In Arizona, the main effect of the CAP was to keep water prices low and encourage people to use more water. This helps to explain why the extremely dry state has an above average per capita water use, and below average prices. In addition to facilitating vast suburban sprawl, this has also made it pretty difficult to pay off the bill for constructing the canal in the first place. (Most of the canal water gets "recharged" into the ground, rather than pumped into lawn sprinklers and bathtubs).

These musings come from a position of relative ignorance, especially with respect to water politics in Australia, but the parallels drawn here at least provide a starting point for some interesting discussion.

1 comment:

  1. "Victoria’s State Government has chosen the Use-Less Option: making us close our sports ovals, let die our lawns, turn off our fountains and water our gardens with buckets.

    However, the Australian Productivity Commission calculated this year: "The annual cost of the water restrictions to Australian households is probably a multi-billion-dollar figure."

    In the two decades since Victoria built its last dam, we have added a million more people to Melbourne without providing any more water storage infrastructure for the city.
    Our dams are at their lowest levels in decades - around 35 per cent, and yet the State Government has decided to build an extremely expensive desalination plant and a pipeline to take water from Goulburn Valley farmers who have close to none.
    The head of Yarra Valley Water, Alan Cornell, who finished an 11-year stint at the top of Yarra Valley Water (the State’s biggest water retailer) has stated that the State Government's ban on a new dam is ridiculous and should be "revisited".

    "If a precious resource is going straight into the seas, pure water out of the sky, why wouldn't you attempt to capture it?" he stated on June 30 2008.

    The State Government has for years maintained that a new dam would be a crime against Nature and should not, therefore, even be discussed.
    Former Deputy Premier and Minister for Water, John Thwaites, declared that all the State’s remaining "water (was) currently used by the rivers".

    However, in 2007 and 2009, the Mitchell River had two more of its periodic floods, including a bank-burster in June 2007 that sent more water to waste in the sea than Melbourne drinks in a year.

    A dam on the Mitchell River would have saved that water - and also spared Gippsland residents a flood that caused tens of millions of dollars.
    It was set aside as a dam reservation for decades until the Victorian Government turned it into a National Park, precisely to stop it from being used for the purpose for which it was so perfectly suited.

    The Mitchell River has a huge catchment area - it would normally fill a dam the size of Melbourne’s biggest - the Thomson, three times faster than the Thomson dam fills now.

    It floods heavily around every decade, and is near a part of Gippsland that the CSIRO stated in 2006 was unlikely to suffer from the climate change.

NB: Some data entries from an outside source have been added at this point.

Relaxed structures: Pbcn W2C(010) on 4H SiC(10-10)

4 cells of W2C(010) on 3 of SiC(10-10), with [100] along [1-210]; the film is strained by −2.0% and −3.1% in the plane and +2.6% along its normal. The learned potential PET-MAD placed the film on the substrate, for up to three pairs of terminations. DFT then relaxed up to 6 Å on each side of the interface, with the rest of the substrate held and the rest of the film rigid, and the same atoms of each slab alone.

The interface (116 C, 84 Si and 64 W atoms), relaxed in r2SCAN+rVV10:
264
Lattice="9.2219 0 0 0 10.0628 0 0 0 43.2" pbc="T T F"
C 1.535 0.694 6.511
C 4.609 0.694 6.511
C 7.683 0.694 6.511
Si 1.536 2.399 6.573
Si 4.61 2.399 6.573
Si 7.684 2.399 6.573
C 3.072 3.258 7.13
C 6.146 3.258 7.13
C 9.22 3.258 7.13
Si 3.072 9.985 7.12
Si 6.146 9.985 7.12
Si 9.22 9.985 7.12
Si 3.072 5.066 7.426
Si 6.146 5.066 7.426
Si 9.22 5.066 7.426
C 3.071 8.194 7.357
C 6.146 8.194 7.357
C 9.22 8.194 7.357
Si 1.535 7.62 8.092
Si 4.609 7.62 8.092
Si 7.683 7.62 8.092
C 1.536 5.689 8.164
C 4.61 5.689 8.164
C 7.684 5.689 8.164
C 3.073 0.627 9.038
C 6.147 0.627 9.038
C 9.221 0.627 9.038
Si 0 2.467 9.073
Si 3.074 2.467 9.073
Si 6.148 2.467 9.073
Si 1.536 0.002 9.909
Si 4.61 0.002 9.909
Si 7.684 0.002 9.909
C 1.536 3.169 9.896
C 4.61 3.169 9.896
C 7.684 3.169 9.896
C 1.536 8.179 9.945
C 4.61 8.179 9.945
C 7.684 8.179 9.945
Si 1.537 5.047 9.969
Si 4.611 5.047 9.969
Si 7.685 5.047 9.969
C -0.001 5.664 10.813
C 3.073 5.664 10.813
C 6.147 5.664 10.813
Si 0 7.579 10.807
Si 3.074 7.579 10.807
Si 6.148 7.579 10.807
C 1.537 0.625 11.703
C 4.611 0.625 11.703
C 7.685 0.625 11.703
Si 1.537 2.516 11.703
Si 4.611 2.516 11.703
Si 7.685 2.516 11.703
Si 0 0.001 12.59
Si 3.074 0.001 12.59
Si 6.148 0.001 12.59
C 0 3.147 12.59
C 3.074 3.147 12.59
C 6.148 3.147 12.59
Si 0 5.033 12.59
Si 3.074 5.033 12.59
Si 6.148 5.033 12.59
C 0 8.178 12.59
C 3.074 8.178 12.59
C 6.148 8.178 12.59
C 1.537 5.656 13.477
C 4.611 5.656 13.477
C 7.685 5.656 13.477
Si 1.537 7.548 13.477
Si 4.611 7.548 13.477
Si 7.685 7.548 13.477
C 0 0.625 14.365
C 3.074 0.625 14.365
C 6.148 0.625 14.365
Si 0 2.516 14.365
Si 3.074 2.516 14.365
Si 6.148 2.516 14.365
Si 1.537 0.001 15.252
Si 4.611 0.001 15.252
Si 7.685 0.001 15.252
C 1.537 3.147 15.252
C 4.611 3.147 15.252
C 7.685 3.147 15.252
Si 1.537 5.033 15.252
Si 4.611 5.033 15.252
Si 7.685 5.033 15.252
C 1.537 8.178 15.252
C 4.611 8.178 15.252
C 7.685 8.178 15.252
C 0 5.656 16.14
C 3.074 5.656 16.14
C 6.148 5.656 16.14
Si 0 7.548 16.14
Si 3.074 7.548 16.14
Si 6.148 7.548 16.14
C 1.537 0.625 17.027
C 4.611 0.625 17.027
C 7.685 0.625 17.027
Si 1.537 2.516 17.027
Si 4.611 2.516 17.027
Si 7.685 2.516 17.027
Si 0 0.001 17.914
Si 3.074 0.001 17.914
Si 6.148 0.001 17.914
C 0 3.147 17.914
C 3.074 3.147 17.914
C 6.148 3.147 17.914
Si 0 5.033 17.914
Si 3.074 5.033 17.914
Si 6.148 5.033 17.914
C 0 8.178 17.914
C 3.074 8.178 17.914
C 6.148 8.178 17.914
C 1.537 5.656 18.802
C 4.611 5.656 18.802
C 7.685 5.656 18.802
Si 1.537 7.548 18.802
Si 4.611 7.548 18.802
Si 7.685 7.548 18.802
C 0.009 0.621 19.704
C 3.096 0.624 19.711
C 6.151 0.628 19.707
Si 0.01 2.51 19.711
Si 3.098 2.514 19.718
Si 6.153 2.519 19.728
Si 1.55 4.992 20.539
Si 7.71 5.007 20.545
C 1.543 8.194 20.531
Si 1.553 0.013 20.602
Si 4.627 0.03 20.631
Si 7.69 0.015 20.6
C 1.564 3.116 20.585
C 7.692 3.131 20.609
Si 4.619 5.017 20.569
C 4.643 8.203 20.58
C 7.691 8.187 20.58
C 4.625 3.136 20.669
C 0.028 5.638 21.395
C 3.065 5.676 21.393
C 6.184 5.68 21.399
Si 0.032 7.524 21.393
Si 3.076 7.541 21.353
Si 6.167 7.553 21.455
C 1.568 0.604 22.402
C 7.684 0.609 22.381
Si 1.575 2.496 22.418
Si 7.712 2.493 22.449
C 4.622 0.651 22.487
Si 4.629 2.564 22.573
Si 0.057 4.894 23.116
Si 6.195 4.972 23.107
C 0.022 8.126 23.13
C 3.08 8.132 23.074
C 0.06 3.087 23.186
Si 3.063 5.076 23.155
C 3.031 3.267 23.312
Si 3.062 10.005 23.336
Si 9.22 10.026 23.312
Si 6.194 0.044 23.377
C 6.222 3.179 23.369
C 6.159 8.184 23.396
C 4.693 5.684 23.875
Si 7.78 7.372 23.945
C 7.763 5.509 24.006
Si 4.513 7.504 24.015
C 1.483 5.626 24.137
Si 1.559 7.588 24.069
W 2.346 3.959 25.541
C 3.443 2.331 25.648
W 7.017 4.077 25.572
W 9.057 0.777 25.75
C 7.933 2.392 25.737
C 3.531 7.441 25.726
W 4.523 0.709 25.757
W 9.183 5.781 25.811
C 8.053 7.5 25.781
W 6.955 9.202 25.761
W 4.411 5.624 25.894
W 2.442 9.154 25.908
C 1.214 4.927 27.219
C 5.826 4.858 27.186
C 1.091 9.988 27.216
W 2.295 1.602 27.308
W 4.566 3.198 27.27
W 9.175 3.291 27.287
W 9.187 8.273 27.319
C 5.75 9.967 27.255
W 6.931 1.573 27.38
W 2.365 6.593 27.374
W 6.939 6.578 27.362
W 4.593 8.264 27.382
W 4.53 0.734 28.774
W 9.185 0.737 28.819
C 1.128 2.431 28.827
C 5.729 2.403 28.843
W 2.321 4.099 28.805
W 6.931 4.08 28.8
W 4.606 5.734 28.848
W 9.165 5.77 28.793
W 2.322 9.129 28.817
W 6.96 9.122 28.796
C 1.142 7.44 28.851
C 5.786 7.431 28.869
W 2.276 1.571 30.386
W 6.877 1.56 30.402
W 4.624 3.245 30.396
W 0.02 3.26 30.39
C 3.451 4.917 30.406
C 8.065 4.926 30.398
W 2.283 6.598 30.391
W 6.884 6.593 30.413
W 0.03 8.284 30.404
W 4.621 8.281 30.382
C 3.449 9.96 30.401
C 8.065 9.952 30.406
W 0.027 0.724 31.94
W 4.638 0.724 31.94
C 3.453 2.409 31.909
C 8.064 2.409 31.909
W 2.266 4.094 31.94
W 6.877 4.094 31.94
W 0.027 5.755 31.94
W 4.638 5.755 31.94
C 3.453 7.441 31.909
C 8.064 7.441 31.909
W 2.266 9.125 31.94
W 6.877 9.125 31.94
W 2.328 1.579 33.483
W 6.939 1.579 33.483
W 4.577 3.242 33.481
W 9.188 3.242 33.481
C 1.147 4.927 33.506
C 5.758 4.927 33.506
W 2.328 6.61 33.483
W 6.939 6.61 33.483
W 4.577 8.273 33.481
W 9.188 8.273 33.481
C 1.147 9.958 33.506
C 5.758 9.958 33.506
W 4.572 0.728 35.036
W 9.183 0.728 35.036
C 1.147 2.41 35.034
C 5.757 2.41 35.034
W 2.334 4.088 35.034
W 6.945 4.088 35.034
W 4.572 5.759 35.036
W 9.183 5.759 35.036
C 1.147 7.441 35.034
C 5.757 7.441 35.034
W 2.334 9.119 35.034
W 6.945 9.119 35.034
W 2.446 1.56 36.447
W 7.057 1.56 36.447
W 4.455 3.256 36.445
W 9.066 3.256 36.445
W 2.446 6.592 36.447
W 7.057 6.592 36.447
W 4.455 8.287 36.445
W 9.066 8.287 36.445
C 3.451 4.925 36.748
C 8.062 4.925 36.748
C 3.451 9.956 36.748
C 8.062 9.956 36.748

The strained slab of Pbcn W2C(010) alone (32 C and 64 W atoms), relaxed in r2SCAN+rVV10:
96
Lattice="9.2219 0 0 0 10.0628 0 0 0 25.6" pbc="T T F"
C 3.582 2.379 7.178
C 8.193 2.379 7.178
C 3.582 7.411 7.178
C 8.193 7.411 7.178
W 4.566 0.698 7.495
W 9.177 0.698 7.495
W 2.598 4.062 7.494
W 7.209 4.062 7.494
W 4.566 5.729 7.495
W 9.177 5.729 7.495
W 2.598 9.093 7.494
W 7.209 9.093 7.494
C 1.277 4.896 8.888
C 5.888 4.896 8.888
C 1.277 9.927 8.888
C 5.888 9.927 8.888
W 2.481 1.531 8.956
W 7.091 1.531 8.956
W 0.073 3.228 8.956
W 4.684 3.228 8.956
W 2.481 6.563 8.956
W 7.091 6.563 8.956
W 0.073 8.259 8.956
W 4.684 8.259 8.956
W 0.093 0.703 10.452
W 4.705 0.703 10.452
C 1.277 2.38 10.459
C 5.888 2.38 10.459
W 2.46 4.057 10.452
W 7.071 4.057 10.452
W 0.093 5.734 10.452
W 4.705 5.734 10.452
C 1.277 7.411 10.459
C 5.888 7.411 10.459
W 2.46 9.088 10.452
W 7.071 9.088 10.452
W 2.401 1.542 12.032
W 7.012 1.542 12.032
W 0.153 3.218 12.032
W 4.764 3.218 12.032
C 3.582 4.895 12.045
C 8.193 4.895 12.045
W 2.401 6.573 12.032
W 7.012 6.573 12.032
W 0.153 8.249 12.032
W 4.764 8.249 12.032
C 3.582 9.927 12.045
C 8.193 9.927 12.045
C 3.583 2.38 13.55
C 8.194 2.38 13.55
C 3.583 7.412 13.55
C 8.194 7.412 13.55
W 0.157 0.695 13.581
W 4.768 0.695 13.581
W 2.396 4.065 13.58
W 7.007 4.065 13.58
W 0.157 5.726 13.581
W 4.768 5.726 13.581
W 2.396 9.096 13.58
W 7.007 9.096 13.58
W 2.458 1.55 15.123
W 7.069 1.55 15.123
W 0.096 3.213 15.122
W 4.707 3.213 15.122
C 1.277 4.898 15.146
C 5.888 4.898 15.146
W 2.458 6.581 15.123
W 7.069 6.581 15.123
W 0.096 8.244 15.122
W 4.707 8.244 15.122
C 1.277 9.929 15.146
C 5.888 9.929 15.146
W 0.091 0.699 16.677
W 4.702 0.699 16.677
C 1.276 2.381 16.675
C 5.888 2.381 16.675
W 2.464 4.059 16.674
W 7.075 4.059 16.674
W 0.091 5.73 16.677
W 4.702 5.73 16.677
C 1.276 7.412 16.675
C 5.888 7.412 16.675
W 2.464 9.09 16.674
W 7.075 9.09 16.674
W 2.576 1.531 18.088
W 7.187 1.531 18.088
W 4.585 3.227 18.085
W 9.196 3.227 18.085
W 2.576 6.562 18.088
W 7.187 6.562 18.088
W 4.585 8.258 18.085
W 9.196 8.258 18.085
C 3.581 4.896 18.388
C 8.193 4.896 18.388
C 3.581 9.927 18.388
C 8.193 9.927 18.388

The interface (116 C, 84 Si and 64 W atoms), relaxed in r2SCAN+rVV10:
264
Lattice="9.2219 0 0 0 10.0628 0 0 0 43.2" pbc="T T F"
C 1.535 0.694 6.521
C 4.609 0.694 6.521
C 7.683 0.694 6.521
Si 1.536 2.399 6.583
Si 4.61 2.399 6.583
Si 7.684 2.399 6.583
C 3.072 3.258 7.14
C 6.146 3.258 7.14
C 9.22 3.258 7.14
Si 3.072 9.985 7.13
Si 6.146 9.985 7.13
Si 9.22 9.985 7.13
Si 3.072 5.066 7.436
Si 6.146 5.066 7.436
Si 9.22 5.066 7.436
C 3.071 8.194 7.367
C 6.146 8.194 7.367
C 9.22 8.194 7.367
Si 1.535 7.62 8.102
Si 4.609 7.62 8.102
Si 7.683 7.62 8.102
C 1.536 5.689 8.174
C 4.61 5.689 8.174
C 7.684 5.689 8.174
C 3.073 0.627 9.048
C 6.147 0.627 9.048
C 9.221 0.627 9.048
Si 0 2.467 9.083
Si 3.074 2.467 9.083
Si 6.148 2.467 9.083
Si 1.536 0.002 9.919
Si 4.61 0.002 9.919
Si 7.684 0.002 9.919
C 1.536 3.169 9.906
C 4.61 3.169 9.906
C 7.684 3.169 9.906
Si 1.537 5.047 9.979
Si 4.611 5.047 9.979
Si 7.685 5.047 9.979
C 1.536 8.179 9.956
C 4.61 8.179 9.956
C 7.684 8.179 9.956
C -0.001 5.664 10.823
C 3.073 5.664 10.823
C 6.147 5.664 10.823
Si 0 7.579 10.817
Si 3.074 7.579 10.817
Si 6.148 7.579 10.817
C 1.537 0.625 11.713
C 4.611 0.625 11.713
C 7.685 0.625 11.713
Si 1.537 2.516 11.713
Si 4.611 2.516 11.713
Si 7.685 2.516 11.713
Si 0 0.001 12.6
Si 3.074 0.001 12.6
Si 6.148 0.001 12.6
C 0 3.147 12.6
C 3.074 3.147 12.6
C 6.148 3.147 12.6
Si 0 5.033 12.6
Si 3.074 5.033 12.6
Si 6.148 5.033 12.6
C 0 8.178 12.6
C 3.074 8.178 12.6
C 6.148 8.178 12.6
C 1.537 5.656 13.487
C 4.611 5.656 13.487
C 7.685 5.656 13.487
Si 1.537 7.548 13.487
Si 4.611 7.548 13.487
Si 7.685 7.548 13.487
C 0 0.625 14.375
C 3.074 0.625 14.375
C 6.148 0.625 14.375
Si 0 2.516 14.375
Si 3.074 2.516 14.375
Si 6.148 2.516 14.375
Si 1.537 0.001 15.262
Si 4.611 0.001 15.262
Si 7.685 0.001 15.262
C 1.537 3.147 15.262
C 4.611 3.147 15.262
C 7.685 3.147 15.262
Si 1.537 5.033 15.262
Si 4.611 5.033 15.262
Si 7.685 5.033 15.262
C 1.537 8.178 15.262
C 4.611 8.178 15.262
C 7.685 8.178 15.262
C 0 5.656 16.149
C 3.074 5.656 16.149
C 6.148 5.656 16.149
Si 0 7.548 16.149
Si 3.074 7.548 16.149
Si 6.148 7.548 16.149
C 1.537 0.625 17.037
C 4.611 0.625 17.037
C 7.685 0.625 17.037
Si 1.537 2.516 17.037
Si 4.611 2.516 17.037
Si 7.685 2.516 17.037
Si 0 0.001 17.924
Si 3.074 0.001 17.924
Si 6.148 0.001 17.924
C 0 3.147 17.924
C 3.074 3.147 17.924
C 6.148 3.147 17.924
Si 0 5.033 17.924
Si 3.074 5.033 17.924
Si 6.148 5.033 17.924
C 0 8.178 17.924
C 3.074 8.178 17.924
C 6.148 8.178 17.924
C 1.537 5.656 18.812
C 4.611 5.656 18.812
C 7.685 5.656 18.812
Si 1.537 7.548 18.812
Si 4.611 7.548 18.812
Si 7.685 7.548 18.812
C 0.01 0.634 19.72
C 3.072 0.627 19.716
C 6.155 0.626 19.719
Si 0.009 2.522 19.742
Si 3.068 2.516 19.728
Si 6.151 2.513 19.725
C 4.622 8.195 20.543
Si 1.544 0.037 20.635
Si 4.611 0.016 20.615
Si 7.696 0.022 20.621
C 4.602 3.124 20.6
C 7.692 3.137 20.631
Si 1.55 5.021 20.58
Si 4.617 5 20.56
Si 7.674 5.013 20.557
C 1.524 8.208 20.574
C 7.694 8.196 20.578
C 1.544 3.142 20.678
C 6.145 5.643 21.42
C 3.099 5.677 21.418
C 9.206 5.691 21.397
Si 3.083 7.546 21.357
Si 6.144 7.533 21.403
Si -0.001 7.568 21.44
C 4.604 0.611 22.412
C 7.715 0.624 22.418
Si 4.606 2.497 22.429
C 1.565 0.661 22.476
Si 7.69 2.504 22.477
Si 1.561 2.569 22.575
Si 9.213 5.013 23.105
C 6.17 8.148 23.135
C 3.094 8.151 23.072
C 6.112 3.097 23.217
Si 6.138 4.918 23.16
Si 3.111 5.077 23.194
C 3.162 3.266 23.326
C 0.015 8.203 23.323
Si 6.157 10.049 23.349
Si 0.011 0.052 23.37
C 9.2 3.202 23.385
Si 3.118 10.025 23.378
C 1.491 5.693 23.906
Si 7.644 7.407 23.949
C 7.661 5.534 24.043
Si 1.634 7.524 23.951
Si 4.614 7.588 24.025
C 4.708 5.652 24.15
W 8.655 4.014 25.539
C 2.8 2.423 25.607
W 4.018 4.028 25.605
C 7.474 2.486 25.703
C 2.785 7.56 25.709
W 1.609 0.874 25.831
W 6.232 0.936 25.77
C 7.451 7.597 25.774
W 8.747 9.17 25.81
W 6.186 5.951 25.89
W 1.638 5.929 25.971
W 4.102 9.116 25.972
C 2.797 0.032 27.232
W 4.033 1.672 27.235
W 1.644 3.324 27.193
W 6.257 3.369 27.235
C 2.929 4.936 27.173
C 7.497 4.998 27.154
C 7.446 10.052 27.151
W 8.639 1.659 27.278
W 3.996 6.666 27.349
W 8.673 6.658 27.263
W 1.672 8.377 27.349
W 6.245 8.377 27.265
W 6.337 0.807 28.811
C 0.532 2.516 28.832
C 5.149 2.494 28.82
W 3.955 4.163 28.849
W 8.56 4.191 28.796
W 6.324 5.827 28.809
W 8.562 9.23 28.8
W 1.71 0.839 28.857
W 1.73 5.812 28.868
C 0.518 7.511 28.855
C 5.147 7.543 28.858
W 3.931 9.237 28.855
W 6.347 3.335 30.341
C 0.51 5.006 30.347
C 5.142 5.005 30.34
C 0.521 10.047 30.343
C 5.149 10.052 30.342
W 3.963 1.679 30.374
W 8.554 1.659 30.354
W 1.7 3.326 30.379
W 3.968 6.703 30.385
W 8.567 6.704 30.374
W 1.704 8.353 30.381
W 6.322 8.361 30.376
W 1.646 0.811 31.926
W 6.257 0.811 31.926
C 2.834 2.499 31.945
C 7.445 2.499 31.945
W 4.024 4.184 31.928
W 8.635 4.184 31.928
W 1.646 5.842 31.926
W 6.257 5.842 31.926
C 2.834 7.531 31.945
C 7.445 7.531 31.945
W 4.024 9.216 31.928
W 8.635 9.216 31.928
C 2.836 5.013 33.449
C 7.447 5.013 33.449
C 2.836 10.045 33.449
C 7.447 10.045 33.449
W 4.022 1.681 33.458
W 8.633 1.681 33.458
W 1.646 3.315 33.458
W 6.257 3.315 33.458
W 4.022 6.713 33.458
W 8.633 6.713 33.458
W 1.646 8.346 33.458
W 6.257 8.346 33.458
W 1.751 0.83 35.055
W 6.362 0.83 35.055
C 0.528 2.496 35.083
C 5.139 2.496 35.083
W 3.916 4.164 35.06
W 8.527 4.164 35.06
W 1.751 5.861 35.055
W 6.362 5.861 35.055
C 0.528 7.527 35.083
C 5.139 7.527 35.083
W 3.916 9.195 35.06
W 8.527 9.195 35.06
W 3.885 1.528 36.356
W 8.496 1.528 36.356
W 1.774 3.468 36.36
W 6.385 3.468 36.36
W 3.885 6.559 36.356
W 8.496 6.559 36.356
W 1.774 8.499 36.36
W 6.385 8.499 36.36
C 0.53 5.017 36.736
C 5.141 5.017 36.736
C 0.53 10.048 36.736
C 5.141 10.048 36.736

The strained slab of Pbcn W2C(010) alone (32 C and 64 W atoms), relaxed in r2SCAN+rVV10:
96
Lattice="9.2219 0 0 0 10.0628 0 0 0 25.6" pbc="T T F"
C 2.538 2.387 7.229
C 7.149 2.387 7.229
C 2.538 7.419 7.229
C 7.149 7.419 7.229
W 1.304 0.837 7.597
W 5.914 0.837 7.597
W 3.773 3.937 7.597
W 8.384 3.936 7.597
W 1.304 5.869 7.597
W 5.915 5.869 7.597
W 3.773 8.968 7.597
W 8.384 8.968 7.597
W 3.757 1.543 8.883
W 8.368 1.544 8.883
W 1.32 3.231 8.882
W 5.931 3.231 8.882
C 2.538 4.903 8.871
C 7.149 4.903 8.871
W 3.757 6.575 8.882
W 8.368 6.575 8.882
W 1.32 8.262 8.883
W 5.931 8.262 8.883
C 2.538 9.934 8.871
C 7.149 9.934 8.871
W 1.434 0.688 10.5
W 6.045 0.688 10.5
C 0.233 2.387 10.481
C 4.844 2.387 10.481
W 3.643 4.086 10.5
W 8.254 4.086 10.5
W 1.434 5.72 10.5
W 6.045 5.72 10.5
C 0.233 7.418 10.481
C 4.844 7.418 10.481
W 3.643 9.117 10.5
W 8.254 9.117 10.5
W 3.663 1.566 12.037
W 8.274 1.566 12.037
W 1.414 3.208 12.036
W 6.025 3.208 12.036
C 0.233 4.903 12
C 4.844 4.903 12
W 3.663 6.598 12.037
W 8.274 6.598 12.037
W 1.414 8.24 12.036
W 6.024 8.24 12.036
C 0.233 9.934 12
C 4.844 9.934 12
W 1.35 0.7 13.583
W 5.961 0.7 13.583
C 2.538 2.388 13.602
C 7.149 2.388 13.602
W 3.728 4.073 13.584
W 8.339 4.073 13.584
W 1.35 5.731 13.583
W 5.961 5.731 13.583
C 2.538 7.42 13.602
C 7.149 7.42 13.602
W 3.728 9.105 13.584
W 8.339 9.105 13.584
W 3.726 1.57 15.114
W 8.337 1.57 15.114
W 1.35 3.204 15.115
W 5.961 3.204 15.115
C 2.54 4.902 15.106
C 7.151 4.902 15.106
W 3.726 6.602 15.114
W 8.337 6.602 15.114
W 1.35 8.235 15.115
W 5.961 8.235 15.115
C 2.54 9.934 15.106
C 7.151 9.934 15.106
W 1.455 0.719 16.711
W 6.066 0.719 16.711
C 0.232 2.385 16.74
C 4.843 2.385 16.74
W 3.62 4.053 16.716
W 8.231 4.053 16.716
W 1.455 5.75 16.711
W 6.066 5.75 16.711
C 0.232 7.416 16.74
C 4.843 7.416 16.74
W 3.62 9.084 16.716
W 8.231 9.084 16.716
W 3.589 1.417 18.012
W 8.2 1.417 18.012
W 1.478 3.357 18.016
W 6.089 3.357 18.016
W 3.589 6.448 18.012
W 8.2 6.448 18.012
W 1.478 8.388 18.016
W 6.089 8.388 18.016
C 0.234 4.906 18.392
C 4.845 4.906 18.392
C 0.234 9.937 18.392
C 4.845 9.937 18.392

    The rains fall with enough certainty along the Mitchell River that the Federal Department of the Environment, Water, Heritage and the Arts calculated (for the Australian Natural Resources Atlas) that the Mitchell would produce on average more than 416 gigalitres a year of water for a dam.
    That is more than twice the 150 gigalitres that the $3.1 billion desalination plant will produce.

    The State Government’s own report estimated that a dam on the Mitchell would cost just $1.35 billion. And that is without the millions of dollars in power bills and millions of tonnes of carbon dioxide the desalination plant will produce each year.

    A dam on the Mitchell would produce almost three times the water of the proposed desalination plant at less than half the price and save Gippsland from floods as well.

    Other possibilities for increasing Victoria’s water storage are a diversion on the Aberfeldy River to the Thomson Dam through a pipe only 2km long - as proposed by Melbourne Water 30 years ago. Moreover, the Macalister River is highly suitable for a dam." (see A. Bolt Herald Sun Nov 08).